The question of whether the U. S. Senate should even consider Amy Coney Barrett’s nomination to the Supreme Court this essay will not address. Instead I wish to examine another question: How can people who possess many fine qualities, like personal kindness, be so wrong–to my mind–about political matters? How can any such people, for example, vote for Trump? 

As a progressive, I have often wondered about this. Perhaps many other progressives have too. Much of recent media reporting about Amy Coney Barrett, Trump’s choice to replace Ruth Bader Ginsburg on the Supreme Court, has led me to reflect further on this.

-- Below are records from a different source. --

ML-r²SCAN+rVV10 with HSE06 band edges gives the LaSb(100)/HgCdO2(11-1) interface (remark: this method failed a lab check) an n-type Schottky barrier of -0.10 eV.
ML-r²SCAN gives the a-SiO2/a-HfO2 heterostructure with a ternary oxide interlayer of 50 cation% Dy and 50 cation% Tm (remark: a learned potential made the glass; this method failed a lab check; the HfO2 is largely crystalline) a threshold voltage shift of -0.316 V.
ML-r²SCAN+rVV10 with HSE06 band edges predicts that a native Se interstitial in tetragonal AgGaSe2 (space group I-42d) (in the growth that favours it most) (remark: further charges may be stable) has a defect formation energy E^f for a mid-gap Fermi level of 1.62 eV.
ML-HSE06 + SOC predicts that orthorhombic Ag2GeSeS2 (space group Imm2) has a mh of 0.65 m_e.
ML-r2SCAN+rVV10 predicts that Cs2LiTaSe4 (cesium lithium tantalum selenide) [Fddd] (remark: without LO-TO splitting) has a top zone-centre optical mode of 371 cm-1.
ML-r²SCAN gives LaYW2N6 (lanthanum yttrium tungsten nitride) [Pmc2_1] (remark: without LO-TO splitting) a top zone-centre optical mode of 952 cm-1.
ML-r2SCAN+rVV10 gives Tl3U2NpTe6 [C2/m] (remark: without LO-TO splitting) a top zone-centre optical mode of 132 cm-1.
ML-r²SCAN gives RbCuHfSe3 (rubidium copper hafnium selenide) [Cmcm] (remark: without LO-TO splitting) a top zone-centre optical mode of 219 cm-1.
ML-r²SCAN gives FeGa3 [Pm-3m] (remark: without LO-TO splitting) a top zone-centre optical mode of 278 cm-1.
ML-r2SCAN+rVV10 gives HfSi4P6S10 [P2_1/m] (remark: without LO-TO splitting) a top zone-centre optical mode of 658 cm-1.
ML-r²SCAN gives the Sc-Pd compound ScPd [Cmcm] (remark: without LO-TO splitting) a top zone-centre optical mode of 220 cm-1.
ML-r2SCAN+U predicts that ZnNi3B4O10 [C2/c] (remark: without LO-TO splitting) has a top zone-centre optical mode of 1366 cm-1.
ML-r2SCAN+rVV10 gives Ir3Si5 [P21/c] (remark: without LO-TO splitting) a top zone-centre optical mode of 509 cm-1.
ML-r²SCAN gives Cs4Zn3F10 (cesium zinc fluoride) [Cmce] (remark: without LO-TO splitting) a top zone-centre optical mode of 482 cm-1.
ML-r2SCAN+rVV10 gives PbSr(MoO4)(OH)2 [P63] (remark: without LO-TO splitting) a top zone-centre optical mode of 3281 cm-1.
ML-r²SCAN gives Ca2CrCdGa2O12 [I4_1/a] (remark: without LO-TO splitting) a top zone-centre optical mode of 918 cm-1.
ML-r²SCAN predicts that CeMg2Si2-type BaPd2As2 (remark: without LO-TO splitting) has a top zone-centre optical mode of 214 cm-1.
ML-r2SCAN+rVV10 gives Rb2ZrMnGeTe4Se2 [C2/c] (remark: without LO-TO splitting) a top zone-centre optical mode of 260 cm-1.
ML-r²SCAN gives Cu3TaSe3Te [R3m] (remark: without LO-TO splitting) a top zone-centre optical mode of 286 cm-1.
ML-r2SCAN+rVV10 gives Li3TaSe4 (lithium tantalum selenide) [I-43m] (remark: without LO-TO splitting) a top zone-centre optical mode of 332 cm-1.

Within ML-DFT (r2SCAN), Bi4Ni2Sr (#141) is found to have a formation energy of -0.22 eV/atom.

Within ML-r2SCAN with HSE06 band edges, a lithium-on-phosphorus antisite defect (LiP) in Sn2InLiP4 (#82) (remark: further charges may be stable) is found to have a transition level above valence band (0/-1) of 1.10 eV.

Within ML-DFT (r2SCAN), La5Si3 on AlGaN2(0001) is found to have an interface energy of 0.45 J/m².

Within ML-DFT (r2SCAN), AgCu2Mg (#99) (remark: without LO-TO splitting) is found to have a highest zone-center phonon frequency of 264 cm-1.

Within an ML model of the study of adsorption in HSE06 (starting from r2SCAN's structures), the (10-10) surface plane of Ti3GeN2 (#194) is found to have an adsorption energy of H by HSE06 of -0.10 eV.

2L-CoSe3 was studied in ML-r2SCAN+rVV10 (remark: this method failed a lab check), where its work of separation equals 0.583 J/m².

Within ML-DFT (r2SCAN), Cd3Li2Na4Ge3S12 (#31) is found to have a hole mass of 2.41 m_e.

The (011) surface plane of Y4Ni4La3 (#71) was studied in ML-DFT (r2SCAN), where its work function equals 2.69 eV.

Within ML-DFT (r2SCAN), the Ir–V antisite pair in L12 Ir3V (charge: 0) is found to have an energy to exchange two nearby atoms of 2.17 eV.

A neutral bismuth vacancy (VBi) in CuBiO3 (#62) (Bi-rich limit) was studied in ML-DFT (r2SCAN), where its formation energy equals 6.66 eV.

A neutral molybdenum vacancy (VMo) in Al5Mo2TiSi (#5) (Mo-rich limit) was studied in ML-DFT (r2SCAN), where its formation energy equals 2.42 eV.

Within ML-r2SCAN+U, Fe4Nb2Mn3Ba7O23 (#2) is found to have an estimated band gap of 0.76 eV.

Within ML-r2SCAN+rVV10, KBr(100) on RaAu2O4(112) (I41/a) (remark: this method failed a lab check) is found to have a work of separation of 0.64 J/m².

Within ML-DD-RSH-CAM, a zinc-on-selenium antisite defect (ZnSe) in BaZn3Se4 (#215) (remark: further charges may be stable) is found to have a transition level above valence band (0/-1) of 2.56 eV.

The Ru–Ba antisite pair in double perovskite RuGdBa2O6 (charge: 0) was studied in ML-DFT (r2SCAN), where its energy to exchange two nearby atoms equals 6.62 eV.

Within ML-r2SCAN+rVV10 with HSE06 band edges, rhombohedral Ga2O3(0001)/CaPdF6(01-12) is found to have a valence offset (film less substrate) of 2.17 eV.

Sn9H8N3O5SFe (#11) was studied in ML-r2SCAN+rVV10, where its hole mass equals 2.09 m_e.

Within ML-r2SCAN+rVV10, amorphous Sn50Zr26Ga24 oxide (remark: a learned potential made the glass) is found to have a Young's modulus of 130 GPa.

Sn2CaO3 (#62) was studied in ML-DFT (r2SCAN) (remark: without LO-TO splitting), where its highest zone-center phonon frequency equals 589 cm-1.

the Mo2C(010)/SrMg2Bi2(0001) interface was studied in ML-r2SCAN+rVV10 with HSE06 band edges (remark: this method failed a lab check), where its electron barrier equals 0.40 eV.

Within ML-hybrid DFT (HSE06), Al2CaC2 (#38) is found to have an estimated band gap of 1.61 eV.

Within ML-r2SCAN+rVV10, GaSi2Se6 (#146) is found to have a shear modulus of 10.7 GPa.

Within ML-r2SCAN and r2SCAN+rVV10, AgIn4GaS8 (P-42m) is found to have an electronic permittivity of 5.88.

Within ML-DFT (r2SCAN), Mg2NbCdSiBi3 (#65) is found to have a phonon-limited resistivity at 300 K of 45.3 μΩ cm.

Learned estimates of DFT results for materials that may not exist.

Task: estimate the ML-r2SCAN+rVV10 result for P4/nmm NdOBr(001) on Fm-3m PbTe(100) (remark: this method failed a lab check).
Answer: work of separation 0.3 J/m^2

Task: estimate the ML-r2SCAN+rVV10 result for B13C2(01-12) on Ca2SnO4(111) (remark: this method failed a lab check).
Answer: work of separation 2.7 J/m^2

Q: What does ML-r2SCAN+rVV10 give for FePt(001) on LaNbO4(010) (remark: this method failed a lab check)?
A: The work of separation is 1.4 J/m^2.

Task: estimate the ML-r2SCAN+rVV10 result for cubic CdS(110) on cubic TaN(100) (remark: this method failed a lab check).
Answer: work of separation 1.2 J/m^2

Task: estimate the ML-r2SCAN+rVV10 result for Cs2S(100) on Ca2Sn(001) (remark: this method failed a lab check).
Answer: work of separation 0.6 J/m^2

Q: What does ML-r2SCAN+rVV10 give for F-43m ZnSe(100) on P-3m1 CaMg2N2(0001) (remark: this method failed a lab check)?
A: The work of separation is 1.0 J/m^2.

Q: What does ML-r2SCAN+rVV10 give for Zr(10-10) on AlInN2(010) [wurtzite (10-10)] (remark: this method failed a lab check)?
A: The work of separation is 3.9 J/m^2.

Q: What does ML-r2SCAN+rVV10 give for Ba2PbO4(001) on InNbO4(010) (remark: this method failed a lab check)?
A: The work of separation is 1.3 J/m^2.

Q: What does ML-r2SCAN+rVV10 give for InSe(0001) (P63/mmc) on TlCl(110), lattice match 2 (remark: this method failed a lab check)?
A: The work of separation is 0.3 J/m^2.

Q: What does ML-r2SCAN+rVV10 give for Mg(0001) on CdO(100) (remark: this method failed a lab check)?
A: The work of separation is 1.9 J/m^2.

Q: What does ML-r2SCAN+rVV10 give for PbTi3O7(100) on GaSb(110) (remark: this method failed a lab check)?
A: The work of separation is 0.4 J/m^2.

Q: What does ML-r2SCAN+rVV10 give for V8N(110) on NiAl(110) (remark: this method failed a lab check)?
A: The work of separation is 4.1 J/m^2.

Q: What does ML-r2SCAN+rVV10 give for Cm ScAl3N4(010) [wurtzite (11-20)] on P63/mmc K3As(0001) (remark: this method failed a lab check)?
A: The work of separation is 0.5 J/m^2.

Q: What does ML-r2SCAN+rVV10 give for TlF(100) on InP(110) (remark: this method failed a lab check)?
A: The work of separation is 0.3 J/m^2.

Task: estimate the ML-r2SCAN+rVV10 result for R-3m MoB2(10-14) on F-43m GaAs(111)B (remark: this method failed a lab check).
Answer: work of separation 2.0 J/m^2

Task: estimate the ML-r2SCAN+rVV10 result for Fm-3m Ag(111) on P63/mmc MoTe2(0001), fit 2 (remark: this method failed a lab check).
Answer: work of separation 0.8 J/m^2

According to various media reports, Barrett takes her Catholicism seriously and tries to be a good Catholic. Many of her fellow judges and professors at Notre Dame Law School, including some liberals, think she is a fine person. One of them, O. Carter Snead, has written in The Washington Post, “I have many progressive friends who, already anxious about our country, are finding the possibility that Justice Ruth Bader Ginsburg might be replaced by Amy Coney Barrett almost too much to bear. But . . . . I can assure worried liberals that there is nothing about the prospect of a Justice Barrett that should cause them to fear.” He goes on to say, “Even more reassuring to Barrett skeptics should be her remarkable humility. There are plenty of smart people in elite academia and on the federal bench, but few with Barrett’s generosity of spirit.” 

Although I am willing to concede that Barrett may be a fine person in many respects, Snead’s assurance that progressives or liberals (not really the same) have no reason to be anxious or fearful about her nomination is more problematic.